$\newcommand{\ul}[1]{\underline{#1}}$

This section is aimed at students in upper secondary education in the Danish school system, some objects will be simplified some details will be omitted.

Polynomials

A polynomial is probably the class of functions that has the most interesting growth pattern so far.

Laurent Polynomials

The most generalized version of a polynomial in the current setting is the so-called Laurent polynomial.
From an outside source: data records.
Machine-learning estimates for real and hypothetical materials.

ML-r2SCAN+U run on AgNi8Fe4Li3O24 (space group P1) finished: effective mass of a hole (m*_h) = 6.9 m_0
ML-r²SCAN run on Sn3CaSe4 (space group Cm) finished: effective mass of a hole (m*_h) = 0.219 m_0
ML-HSE06 with spin-orbit coupling where it matters, averaged at 300 K, over all directions run on Sr2ErBiO6 (space group P21/c) finished: ⟨m_h*⟩ (HSE06) = 3.6 m_0
ML-r2SCAN+rVV10 run on HfLiCsSe3 (space group Cmcm) finished: effective mass of a hole (m*_h) = 0.57 m_0
ML-r²SCAN run on TaBiBa2O6 (space group Fm-3m) finished: effective mass of a hole (m*_h) = 0.39 m_0
ML-r²SCAN run on Zn2Sr2O2SeS (space group P3m1) finished: effective mass of a hole (m*_h) = 0.94 m_0
ML-r²SCAN run on PtCuF6 (space group P-1) finished: effective mass of a hole (m*_h) = 7.5 m_0
ML-r²SCAN run on ZrThF8 (space group P1) finished: effective mass of a hole (m*_h) = 14.3 m_0
ML-r2SCAN+U+rVV10 run on VPb2NaBr8 (space group P63/m) finished: effective mass of a hole (m*_h) = 3.10 m_0
ML-r²SCAN run on AlLaCaO4 (space group I4mm) finished: effective mass of a hole (m*_h) = 1.65 m_0
ML-r2SCAN+rVV10 run on SnPo8Bi8Pb3S8 (space group R-3m) finished: effective mass of a hole (m*_h) = 0.212 m_0
ML-r²SCAN run on HoS5H9O8N2 (space group C2) finished: effective mass of a hole (m*_h) = 7.0 m_0
ML-r²SCAN run on HgCs2B9Se9 (space group P31m) finished: effective mass of a hole (m*_h) = 2.07 m_0
ML-r2SCAN+rVV10 run on C3H5N4SrO6 (space group P-4) finished: effective mass of a hole (m*_h) = 16.8 m_0
ML-r2SCAN+U run on CuZnO2 (space group Pnnm) finished: effective mass of a hole (m*_h) = 1.90 m_0
ML-r²SCAN run on ordered Ba2Zr0.75Ti0.25Se0.5S3.5 (space group C2/m) finished: effective mass of a hole (m*_h) = 1.23 m_0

Estimates, from a fitted model

Columns: ML-estimated band gap [eV]; ML-estimated thermal conductivity k [W/(m K)]; ML-estimated Debye θ [kelvins]; ML-estimated compression modulus [gigapascals]; ML-estimated high-frequency dielectric constant
CaCuTeBr is 2.5 1.1 180 36.5 5.7
Co2Ru3O8 is 0.63 6.3 450 194 9.3
BNiFeO4 is 2.3 7.0 600 173 4.33
Rb3Er(AsO4)2 is 5.2 1.7 300 49.1 2.78
K2NaBH6 is 5.1 2.0 370 18.3 2.56
Be1.2Mg1.8Sb2 is 0.61 3.7 280 47.7 12.2
Na0.8Cu0.2Se (P63/mmc) is 1.4 0.8 210 26.0 6.2
Li5GaSe3.96Te0.04 is 3.1 2.6 290 36.2 4.65
Si0.8Sn0.2O2 is 6.0 5.2 560 81 2.57
Sb0.8Cu1.2Se2.01 is 0.8 1.5 200 47.0 14.7
DyClS is 3.5 2.0 230 42.4 4.41
Rb0.7Cs0.3Cd4Ga5S12 is 3.0 1.4 240 37.3 4.92
BaMgOsWO7 is 0.8 2.5 380 136 5.6
RbB5SrO9 is 4.4 2.6 400 40.3 2.53
Li2.1As0.18Se0.82 is 2.9 3.3 410 34.0 4.62
Fe2B0.96S0.04P3O12 is 3.5 4.7 530 68 3.16
Zn0.75Fe0.25OP0.08 is 2.5 3.8 420 132 4.18
Nd1.5Tb0.5Se3 is 1.5 1.0 240 71 8.5
SnZr0.5Mo0.5Se3 is 0.79 1.1 200 38.5 13.3
Cu1.73Ag0.2Zn0.98Si1.03S4 is 3.0 1.5 350 91 6.0
SrEuCoS4 (I4/mmm) is 1.0 1.5 260 58 7.8
Ag2CaHfF7.94Cl0.06 is 5.1 0.80 270 67 2.32
As1.6P0.4Ni3O8 is 3.9 4.9 520 134 3.56
Zr6H2O13 (C2/m) is 5.1 3.3 520 167 4.39
CdIn1.8Tm0.2S4 is 2.3 2.4 240 77 6.0
Cs3Sm(SbS4)2 is 2.2 0.62 160 18.3 4.56
SNb1.5Sb0.5O6 is 3.1 1.8 350 48.5 4.44
KNa3O2 is 3.5 3.7 430 45.7 2.72
Sr0.08Eu0.92Zn2Sb2 is 0.45 2.0 200 43.9 14.6
InGaCaO3.4S0.6 is 3.5 3.6 350 87 3.57
Si0.75Bi0.25B3 is 1.9 22 790 148 9.3
Li2CdSnTe4 is 1.1 1.9 170 27.8 6.8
Estimates, from a fitted model

# ML-estimated bulk modulus B [GPa]; ML-estimated average atomic volume [Å³]; ML-estimated thermal conductivity λ [W/(m K)]; ML-estimated formation enthalpy per atom [eV per atom]
TeCr12: 140 12.70 7.9 0.04
Mo(FeSi3)4: 170 12.54 8.5 -0.30
MnCu3: 110 12.66 56 0.00
Eu3NiP4: 64 22.0 4.04 -1.2
Na(NSb3)4: 46 24.6 3.01 0.10
GaO [P21/c]: 90 14.60 15.7 -2.0
Mg0.95Si0.05: 39 22.5 58 -0.03
CuGeO2: 73 12.81 5.4 -1.3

## lithium europium iridium oxide LiEu2IrO6 (P1)
ML-DFT-r2SCAN results
bulk modulus: 116 GPa

## cobalt vanadium oxide CoVO4 (I41md)
ML-r²SCAN+U results
bulk modulus: 246 GPa

## Ba15GeSe8O40 (P1)
ML-r²SCANh results
predicted VBM–CBM gap: 4.6 eV

## Cr4Ga3FeIr2Ru6 (P3m1)
ML-DFT-r2SCAN results
E_f: -0.2 eV per atom

## intermetallic DyScGa (P-62m)
ML-DFT-r2SCAN results
G: 43 GPa

## Si25.9Y10.8Al1.9O42.3N19 glass
ML-DFT-r2SCAN results
remark: a learned potential made the glass
formation energy: -2.5 eV per atom

## bismuth(III) selenide (Pnma), Al atom occupying a Se lattice site
ML-DD-RSH-CAM results
remark: further charges may be stable
E(0/1+) - E_VBM: 1.3 eV

## amorphous Si96Al4 oxide
ML-DFT-r2SCAN results
remark: a learned potential made the glass
predicted gap with tail states: 5.2 eV

## InAlAs (In fraction 0.25)–Ge heterointerface grown on Si(001)
ML-HSE06 with spin–orbit coupling results
remark: this method failed a lab check
valence band offset Ev(In0.25Al0.75As) − Ev(Ge): -0.9 eV

## cobalt aluminum oxide Co3Al14O24 (P-1), (1-11) facet
ML-DFT-r2SCAN results
surface energy σ: 1.6 J/m²

## amorphous Si39Al35Y21Ti5 oxynitride with 31% N
ML-DFT-r2SCAN results
remark: a learned potential made the glass
predicted gap with tail states: 2.7 eV

## InAsP (P fraction 0.25)–MgSeTe (Te fraction 0.25) heterointerface grown on GaSb(110)
ML-HSE06 with spin–orbit coupling results
remark: this method failed a lab check
valence band offset Ev(InAs0.75P0.25) − Ev(MgSe0.75Te0.25): 1.2 eV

It is defined as the sum of power functions with integer exponents, i.e. $$p(x)=\sum_{k\in\mathbb{Z}}a_kx^k$$ where $a_k\in\mathbb{C}$ are the coefficients.

Consider the following Laurent polynomial $$p(x)=2+2x^{-1}+\sum_{k=-2}^{-\infty}\frac{x^k}{(-k)!}+\sum_{i=k}^{\infty} \frac{x^k}{(k+1)!}$$ It has a nasty singularity at $x=0$ since it has infinite terms that blow up there, but everywhere else, it will be equal to the function $$p(x)=\frac{e^x}{x}+e^{1/x}$$

These are relatively complex objects so I will restrict myself to real coefficients, with most of them being zero, including all the negative index ones. In fact, what's left is the "normal" polynomial

Polynomials

When a Laurent polynomial has $a_k=0$ for $i< 0$ and $i>n$ and $a_k\in\mathbb{R}$ for $0\leq k\leq n$ we omit the "Laurent" and just call it a polynomial with the following expression $$p(x)=\sum_{k=0}^n a_kx^k=a_0+a_1x+\cdots+a_nx^n$$ where some of these coefficients might still be zero, just not the last one. The so-called degree of this polynomial is the highest exponent, $n$.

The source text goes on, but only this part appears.